Striking employees say staff shortages have left them feeling overworked and burnt out. In a recent statement, Kaiser Permanente said it has agreed to accelerate hiring, setting a goal of hiring 10,000 new people for union-represented jobs by the end of 2023.
The union coalition is demanding higher pay, a strategy by Kaiser Permanente management to tackle chronic staff shortages, protections against outsourcing, and earlier notice when management calls remote workers back to in-person work.
According to an update by the SEIU-UHW, negotiating progress was made before the strike began, though management and the unions are still far apart regarding employee raises.

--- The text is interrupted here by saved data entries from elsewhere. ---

DFT results

DFT (r2SCAN) run on Ta4FeP [P4/mcc] finished: average on-site IFC (Ta) = 188 N/m, average on-site IFC (Fe) = 155 N/m, average on-site IFC (P) = 189 N/m
DFT (r2SCAN) run on KLa2TaO6 [C2/m, no. 12] finished: average on-site IFC (K) = 52 N/m, average on-site IFC (La) = 198 N/m, average on-site IFC (Ta) = 663 N/m, average on-site IFC (O) = 181 N/m
r²SCAN+rVV10 run on PdGeO4 [C2/m] finished: average on-site IFC (Pd) = 681 N/m, average on-site IFC (Ge) = 377 N/m, average on-site IFC (O) = 262 N/m
DFT (r2SCAN) run on Na6O(SO4)2 [Fm-3m, no. 225] finished: average on-site IFC (Na) = 58 N/m, average on-site IFC (S) = 1248 N/m, average on-site IFC (O) = 330 N/m
DFT (r2SCAN) run on Sr6Ge5N2 [Pmmn, no. 59] finished: average on-site IFC (Sr) = 79 N/m, average on-site IFC (Ge) = 119 N/m, average on-site IFC (N) = 140 N/m
DFT (r2SCAN) run on CuF3 [P6_322, no. 182] finished: average on-site IFC (Cu) = 364 N/m, average on-site IFC (F) = 140 N/m
DFT (r2SCAN) run on CaP [P-62m] finished: average on-site IFC (Ca) = 88 N/m, average on-site IFC (P) = 118 N/m
r²SCAN+rVV10 run on CrO3 [Ama2, no. 40] finished: average on-site IFC (Cr) = 943 N/m, average on-site IFC (O) = 300 N/m
r²SCAN+rVV10 run on CH4N3Rb [Pnma, no. 62] finished: average on-site IFC (Rb) = 38 N/m, average on-site IFC (C) = 846 N/m, average on-site IFC (N) = 643 N/m, average on-site IFC (H) = 255 N/m
DFT (r2SCAN) run on CaHf(AsO4)2 [I-4m2, no. 119] finished: average on-site IFC (Ca) = 195 N/m, average on-site IFC (Hf) = 291 N/m, average on-site IFC (As) = 797 N/m, average on-site IFC (O) = 277 N/m
r²SCAN+rVV10 run on Rb2CoSe2 [Ibam] finished: average on-site IFC (Rb) = 31 N/m, average on-site IFC (Co) = 109 N/m, average on-site IFC (Se) = 83 N/m
DFT (r2SCAN) run on Sr2Re6S11 [R-3c, no. 167] finished: average on-site IFC (Sr) = 43 N/m, average on-site IFC (Re) = 520 N/m, average on-site IFC (S) = 164 N/m
r²SCAN+U run on Co10Ge3O16 [R-3m, no. 166] finished: average on-site IFC (Co) = 180 N/m, average on-site IFC (Ge) = 490 N/m, average on-site IFC (O) = 209 N/m
r²SCAN+U run on BaFe(SeO4)2 [P-1] finished: average on-site IFC (Ba) = 65 N/m, average on-site IFC (Fe) = 148 N/m, average on-site IFC (Se) = 931 N/m, average on-site IFC (O) = 253 N/m
DFT (r2SCAN) run on LaRuGe [P4/nmm] finished: average on-site IFC (La) = 84 N/m, average on-site IFC (Ru) = 173 N/m, average on-site IFC (Ge) = 149 N/m
DFT (r2SCAN) run on anti-Ruddlesden-Popper Na4OI2 finished: average on-site IFC (Na) = 42 N/m, average on-site IFC (O) = 98 N/m, average on-site IFC (I) = 32 N/m
DFT (r2SCAN) run on Ca2SnO2S2 [C2/m, no. 12] finished: average on-site IFC (Ca) = 110 N/m, average on-site IFC (Sn) = 290 N/m, average on-site IFC (O) = 186 N/m, average on-site IFC (S) = 91 N/m
DFT (r2SCAN) run on SrLaMgTaO6 [Pc, no. 7] finished: average on-site IFC (Sr) = 120 N/m, average on-site IFC (La) = 174 N/m, average on-site IFC (Mg) = 170 N/m, average on-site IFC (Ta) = 520 N/m, average on-site IFC (O) = 190 N/m
r²SCAN+rVV10 run on KBa4Sb3O [I4/mcm, no. 140] finished: average on-site IFC (K) = 30 N/m, average on-site IFC (Ba) = 68 N/m, average on-site IFC (Sb) = 67 N/m, average on-site IFC (O) = 73 N/m
DFT (r2SCAN) run on BaRhSbO6 [P312, no. 149] finished: average on-site IFC (Ba) = 73 N/m, average on-site IFC (Rh) = 609 N/m, average on-site IFC (Sb) = 503 N/m, average on-site IFC (O) = 207 N/m
r²SCAN+U run on Mg2NiTa2O8 [C2/c] finished: average on-site IFC (Mg) = 187 N/m, average on-site IFC (Ni) = 172 N/m, average on-site IFC (Ta) = 589 N/m, average on-site IFC (O) = 242 N/m
r²SCAN+rVV10 run on C5H5ClCuN2O3 [C2/c, no. 15] finished: average on-site IFC (Cu) = 202 N/m, average on-site IFC (C) = 823 N/m, average on-site IFC (O) = 466 N/m, average on-site IFC (N) = 665 N/m, average on-site IFC (H) = 243 N/m, average on-site IFC (Cl) = 67 N/m
DFT (r2SCAN) run on chalcopyrite CuAlS2 [I-42d] finished: average on-site IFC (Cu) = 62 N/m, average on-site IFC (Al) = 203 N/m, average on-site IFC (S) = 176 N/m
r²SCAN+rVV10 run on CrPSeS3 [C2/m, no. 12] finished: average on-site IFC (Cr) = 189 N/m, average on-site IFC (P) = 336 N/m, average on-site IFC (Se) = 160 N/m, average on-site IFC (S) = 158 N/m
DFT (r2SCAN) run on KGaCr2O8 [C2/m, no. 12] finished: average on-site IFC (K) = 31 N/m, average on-site IFC (Ga) = 249 N/m, average on-site IFC (Cr) = 1009 N/m, average on-site IFC (O) = 281 N/m
DFT (r2SCAN) run on Y2Ag2SeS3 [Cm, no. 8] finished: average on-site IFC (Ag) = 45 N/m, average on-site IFC (Y) = 110 N/m, average on-site IFC (Se) = 106 N/m, average on-site IFC (S) = 101 N/m
DFT (r2SCAN) run on LiBa4Sb3O12 [Im-3m, no. 229] finished: average on-site IFC (Li) = 22 N/m, average on-site IFC (Ba) = 111 N/m, average on-site IFC (Sb) = 552 N/m, average on-site IFC (O) = 176 N/m
DFT (r2SCAN) run on SrVO3Cl [Pnma, no. 62] finished: average on-site IFC (Sr) = 72 N/m, average on-site IFC (V) = 639 N/m, average on-site IFC (O) = 247 N/m, average on-site IFC (Cl) = 63 N/m
DFT (r2SCAN) run on NaGeO(AsO4) [C2/c] finished: average on-site IFC (Na) = 62 N/m, average on-site IFC (Ge) = 405 N/m, average on-site IFC (As) = 785 N/m, average on-site IFC (O) = 279 N/m
DFT (r2SCAN) run on LaNbO4 [P2/c, no. 13] finished: average on-site IFC (La) = 199 N/m, average on-site IFC (Nb) = 544 N/m, average on-site IFC (O) = 197 N/m
r²SCAN+rVV10 run on Cs5Nb2S4Br9 [Immm, no. 71] finished: average on-site IFC (Cs) = 29 N/m, average on-site IFC (Nb) = 322 N/m, average on-site IFC (S) = 198 N/m, average on-site IFC (Br) = 53 N/m
DFT (r2SCAN) run on Rb2Ti6O13 [C2/m, no. 12] finished: average on-site IFC (Rb) = 57 N/m, average on-site IFC (Ti) = 367 N/m, average on-site IFC (O) = 210 N/m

Kaiser Permanente has offered location-dependent wage increases, with a maximum of 4% for each of the four years of the new contract, according to an October 1 update by SEIU-UHW. The coalition rejected that offer, saying such a raise proposal fails to keep up with the cost of living.
The coalition is asking for an across-the-board 6.5% raise in the first two years of the labor contract and a 5.75% raise in the next two years.
“Workers are really being squeezed right now,” Renee Saldana, a spokesperson for SEIU-UHW, told CNN. “They went through the worst global health crisis in a generation and then they come out and they’re worried about paying rent, they’re worried about losing their house, they’re worried about living in their cars.”
In a statement, Kaiser Permanente said it is a leader in pay.
“We lead total compensation in every market where we operate, and our proposals in bargaining would ensure we keep that position,” a spokesperson for Kaiser Permanente said in a statement.
Kaiser Permanente management and union representatives agreed on some of the union’s demands. For example, Kaiser Permanente agreed to renew outsourcing and subcontracting protections for many workers, and decided on 60-day notice before remote staff are required to return to in-person work, according to SEIU-UHW.